The key here is to apologize and make amends.
I know when I’ve been a little too harsh or short with my daughter, and I go and apologize to her as soon as can as often as I can. Not only is it the right thing to do, but it’s modeling to her how to deal with conflict.
5. Enjoy it
New moms are so sick of hearing about how they need to enjoy being a mom, and it goes by so fast. But it does!
These 5 years both feel like they passed in the blink of an eye and seemed to go on for centuries. Sometimes it feels like life stands still, and others it flies by.
So be present. Be there. Pay attention. Let go of any and all bullshit. Let go of expectations you have that weigh you down and distract you from enjoying this time.
Time is the most precious thing we have. Spend it wisely.

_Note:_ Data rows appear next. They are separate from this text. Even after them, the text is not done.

Relaxed structures from a DFT study of Zn on Hf's site near the interface of amorphous HfO2 on amorphous InGaZn4O7

They can include metastable forms and reference structures, such as a clean host or a free molecule. Learned potentials proposed many of the starting structures, and made any amorphous part.

A periodic cell (Ga11Hf39In11O157Zn45, charge -2), relaxed in r2SCAN:
263
Lattice="11 0 0 0 11 0 0 0 26.5684" pbc="T T T"
O 4.376 8.612 0.159
O 10.917 7.145 0.6
O 2.904 6.518 0.691
In 1.485 2.537 0.796
O 6.766 8.982 0.913
O 9.699 9.535 0.897
Zn 0.163 10.8 1.041
Zn 7.32 7.114 1.113
O 6.15 5.555 1.335
Zn 5.9 1.792 1.38
Zn 2.818 8.39 1.437
O 1.293 4.483 1.459
O 1.817 9.97 1.623
In 7.967 10.538 1.579
O 5.156 10.979 1.551
O 10.872 1.601 2.009
Zn 4.401 6.061 1.952
Zn 3.317 0.07 2.163
Zn 10.145 7.973 2.193
O 7.808 1.456 2.331
O 2.632 1.886 2.441
Zn 5.529 9.152 2.497
O 5.446 3.202 2.609
O 8.911 4.139 2.676
Zn 6.932 4.374 2.691
Ga 9.314 2.373 2.765
O 8.411 7.266 2.794
O 4.234 7.822 2.893
Zn 1.481 5.18 3.2
O 3.461 5.424 3.605
O 7.045 9.963 3.584
Zn 0.999 1.846 3.69
In 3.749 3.22 3.716
O 0.123 6.5 3.672
O 10.256 9.175 3.926
O 3.985 10.616 4.03
In 9.053 5.721 4.122
Zn 5.794 0.258 4.366
O 1.731 3.527 4.432
O 9.97 1.885 4.509
Zn 8.201 8.697 4.458
O 7.104 4.888 4.624
Ga 3.63 7.053 4.601
O 2.195 8.358 4.589
Zn 10.146 10.948 4.728
Ga 0.41 7.957 4.77
O 5.026 2.071 5.041
O 1.27 0.308 5.088
Ga 2.738 10.04 5.173
Zn 6.375 3.364 5.46
O 8.286 7.207 5.678
O 5.059 7.382 5.717
Zn 1.053 4.696 5.901
O 10.053 4.968 5.867
Zn 9.571 3.072 6.099
Zn 6.544 6.149 6.101
O 8.912 10.397 6.12
O 2.389 6.097 6.25
O 6.024 10.848 6.373
Ga 1.189 1.361 6.64
O 0.102 7.941 6.577
O 7.78 2.423 6.725
Zn 5.378 8.991 6.744
Zn 4.682 1.293 6.765
Ga 7.699 0.504 6.949
O 0.471 3.008 6.915
O 5.372 4.512 6.864
O 3.307 9.497 6.885
In 9.482 6.589 7.338
O 2.858 1.129 7.395
Zn 3.726 5.301 7.448
Zn 10.223 9.575 7.398
Zn 2.002 7.673 7.541
O 0.1 0.325 7.71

Hug your kids, tickle your kids, kiss your kids. Be silly your kids, play games with your kids, take a break from the work to dance around the house with your kids.
Soak it in.
As proud as I am of my little girl, and no matter how amazing she is now as a big 5-year-old, part of me mourns the loss of my toddler. The tiny baby I carried all over and nursed for years.
The changes are amazing to watch, and they are so rewarding. To watch her grow and develop into a kid is incredible. But it’s also bittersweet.
So I take it in as much as I can and just hold her in the tiny moments I can.
Time moves on. Change is inevitable. But if there is one thing I can do it is be grateful for today.